◆ **DIRECTIONS**: According to the book review under "Source text", who wrote the book that the reviewer calls much superior on the same subject?

◆ **SOURCE TEXT**:

# # # # # # #

Manson makes the argument, backed both by academic research and well-timed poop jokes, that improving our lives hinges not on our ability to turn lemons into lemonade but on learning to stomach lemons better. Human beings are flawed and limited - "not everybody can be extraordinary, there are winners and losers in society, and some of it is not fair or your fault." Manson advises us to get to know our limitations and accept them. Once we embrace our fears, faults, and uncertainties, once we stop running and avoiding and start confronting painful truths, we can begin to find the courage, perseverance, honesty, responsibility, curiosity, and forgiveness we seek.
There are only so many things we can give a f**k about so we need to figure out which ones really matter, Manson makes clear. While money is nice, caring about what you do with your life is better because true wealth is about experience.
It seems like everyone is reading this book so I wanted to see what all the fuss is about. And who doesn't want to learn how to live a good life?
The author states in the beginning that he's going to help us get focused and learn to prioritize our thoughts effectively ... how to pick and choose what does and doesn't matter to us based on finely homed personal values. He states this book will help us think a little bit more clearly about what we're choosing to find important and unimportant in life. He discussed facing and accepting failure head on and learning lessons from our pain, for example. While valuable lessons, to me he didn't hit the target which was the subtle art of not giving a f*ck.
This book isn't that long (just over 200 pages) but it seemed to take forever to finish. I don't know if it was the way the author covered (or didn't cover) this topic or his writing style but I found it boring. Plus I didn't find him overly likable. As a head's up, not surprising that there is a lot of swearing.
Maybe I would have enjoyed it more had I not read The Life-Changing Magic of Not Giving a F*ck: How to Stop Spending Time You Don't Have with People You Don't Like Doing Things You Don't Want to Do by Sarah Knight, which is a much superior book to read on this subject.
1 comment:
I found the first part much better than the second.

# # # # # # #

◆ **INFORMATION PROVIDED**:

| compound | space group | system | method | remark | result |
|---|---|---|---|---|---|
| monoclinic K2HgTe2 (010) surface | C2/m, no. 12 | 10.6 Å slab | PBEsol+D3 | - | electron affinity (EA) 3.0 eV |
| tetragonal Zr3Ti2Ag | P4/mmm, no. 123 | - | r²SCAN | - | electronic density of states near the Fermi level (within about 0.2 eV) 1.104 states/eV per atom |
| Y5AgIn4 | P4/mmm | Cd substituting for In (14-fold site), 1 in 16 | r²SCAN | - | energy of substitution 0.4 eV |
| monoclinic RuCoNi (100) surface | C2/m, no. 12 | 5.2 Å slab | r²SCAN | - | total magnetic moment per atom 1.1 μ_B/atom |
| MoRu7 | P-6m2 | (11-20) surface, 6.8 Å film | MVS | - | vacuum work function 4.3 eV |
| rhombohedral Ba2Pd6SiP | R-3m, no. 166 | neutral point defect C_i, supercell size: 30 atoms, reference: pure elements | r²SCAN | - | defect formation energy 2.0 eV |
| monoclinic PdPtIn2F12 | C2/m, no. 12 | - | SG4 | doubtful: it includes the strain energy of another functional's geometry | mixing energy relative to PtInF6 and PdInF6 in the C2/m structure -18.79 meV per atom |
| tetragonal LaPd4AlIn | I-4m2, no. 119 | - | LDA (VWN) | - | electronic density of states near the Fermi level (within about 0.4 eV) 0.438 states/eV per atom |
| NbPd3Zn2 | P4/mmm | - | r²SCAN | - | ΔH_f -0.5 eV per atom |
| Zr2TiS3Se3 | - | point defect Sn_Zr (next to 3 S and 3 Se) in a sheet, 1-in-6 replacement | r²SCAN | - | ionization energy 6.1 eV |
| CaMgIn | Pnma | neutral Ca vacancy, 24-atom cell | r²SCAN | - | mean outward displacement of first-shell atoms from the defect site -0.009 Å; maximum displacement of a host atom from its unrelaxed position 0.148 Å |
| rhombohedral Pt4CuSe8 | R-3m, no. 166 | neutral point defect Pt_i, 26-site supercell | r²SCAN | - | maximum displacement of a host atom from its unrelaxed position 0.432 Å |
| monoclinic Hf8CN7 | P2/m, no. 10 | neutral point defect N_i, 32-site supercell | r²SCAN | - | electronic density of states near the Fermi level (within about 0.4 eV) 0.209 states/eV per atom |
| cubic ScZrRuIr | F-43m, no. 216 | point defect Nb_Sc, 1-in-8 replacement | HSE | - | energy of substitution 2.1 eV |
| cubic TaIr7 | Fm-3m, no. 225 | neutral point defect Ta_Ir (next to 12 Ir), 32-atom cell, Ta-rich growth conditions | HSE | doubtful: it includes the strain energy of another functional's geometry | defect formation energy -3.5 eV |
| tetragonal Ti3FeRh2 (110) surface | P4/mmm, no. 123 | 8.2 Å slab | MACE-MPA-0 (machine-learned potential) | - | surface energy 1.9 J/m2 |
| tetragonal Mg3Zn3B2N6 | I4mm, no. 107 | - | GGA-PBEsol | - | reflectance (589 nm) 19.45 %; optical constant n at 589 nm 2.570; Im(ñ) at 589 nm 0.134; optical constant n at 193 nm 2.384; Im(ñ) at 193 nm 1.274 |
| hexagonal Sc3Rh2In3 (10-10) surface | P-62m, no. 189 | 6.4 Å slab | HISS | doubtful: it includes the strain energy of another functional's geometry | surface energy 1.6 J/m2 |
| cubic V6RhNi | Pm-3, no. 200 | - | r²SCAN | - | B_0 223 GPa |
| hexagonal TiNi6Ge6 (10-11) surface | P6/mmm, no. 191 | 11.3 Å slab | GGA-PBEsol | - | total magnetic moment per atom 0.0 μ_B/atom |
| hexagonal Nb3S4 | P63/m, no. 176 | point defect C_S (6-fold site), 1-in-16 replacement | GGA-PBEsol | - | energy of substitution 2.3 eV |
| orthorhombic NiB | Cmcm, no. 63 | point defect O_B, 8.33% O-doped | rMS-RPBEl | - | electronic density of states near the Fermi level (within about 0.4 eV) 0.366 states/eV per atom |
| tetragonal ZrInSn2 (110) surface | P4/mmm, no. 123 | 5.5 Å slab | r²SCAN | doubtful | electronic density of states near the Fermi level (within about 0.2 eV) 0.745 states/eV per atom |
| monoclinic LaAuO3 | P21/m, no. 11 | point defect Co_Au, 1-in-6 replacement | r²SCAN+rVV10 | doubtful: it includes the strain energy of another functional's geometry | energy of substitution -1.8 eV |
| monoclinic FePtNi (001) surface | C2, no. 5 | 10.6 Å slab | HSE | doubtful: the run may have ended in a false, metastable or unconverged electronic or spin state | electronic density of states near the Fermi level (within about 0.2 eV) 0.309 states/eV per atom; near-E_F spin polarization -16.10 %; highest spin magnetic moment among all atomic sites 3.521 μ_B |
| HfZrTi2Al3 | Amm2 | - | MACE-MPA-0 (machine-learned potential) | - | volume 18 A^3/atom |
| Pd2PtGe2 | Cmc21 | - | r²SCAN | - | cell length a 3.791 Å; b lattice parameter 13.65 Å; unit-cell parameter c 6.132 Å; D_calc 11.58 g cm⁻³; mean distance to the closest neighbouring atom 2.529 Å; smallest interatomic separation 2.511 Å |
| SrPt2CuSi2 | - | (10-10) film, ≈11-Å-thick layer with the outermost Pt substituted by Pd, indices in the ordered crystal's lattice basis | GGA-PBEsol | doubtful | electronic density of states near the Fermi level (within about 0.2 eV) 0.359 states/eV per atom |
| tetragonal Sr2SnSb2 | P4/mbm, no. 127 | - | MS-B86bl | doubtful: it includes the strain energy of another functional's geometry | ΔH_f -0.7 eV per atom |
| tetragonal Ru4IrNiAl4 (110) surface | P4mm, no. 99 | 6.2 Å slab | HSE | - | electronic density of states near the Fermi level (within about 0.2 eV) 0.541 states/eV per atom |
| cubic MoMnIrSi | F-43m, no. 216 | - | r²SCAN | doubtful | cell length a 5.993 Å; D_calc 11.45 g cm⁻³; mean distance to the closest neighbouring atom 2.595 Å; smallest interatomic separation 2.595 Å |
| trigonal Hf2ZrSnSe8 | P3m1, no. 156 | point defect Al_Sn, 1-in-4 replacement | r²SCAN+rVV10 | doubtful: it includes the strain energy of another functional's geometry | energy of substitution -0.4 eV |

# # # # # # #

◆ **SOLVED PROBLEM**: Sarah Knight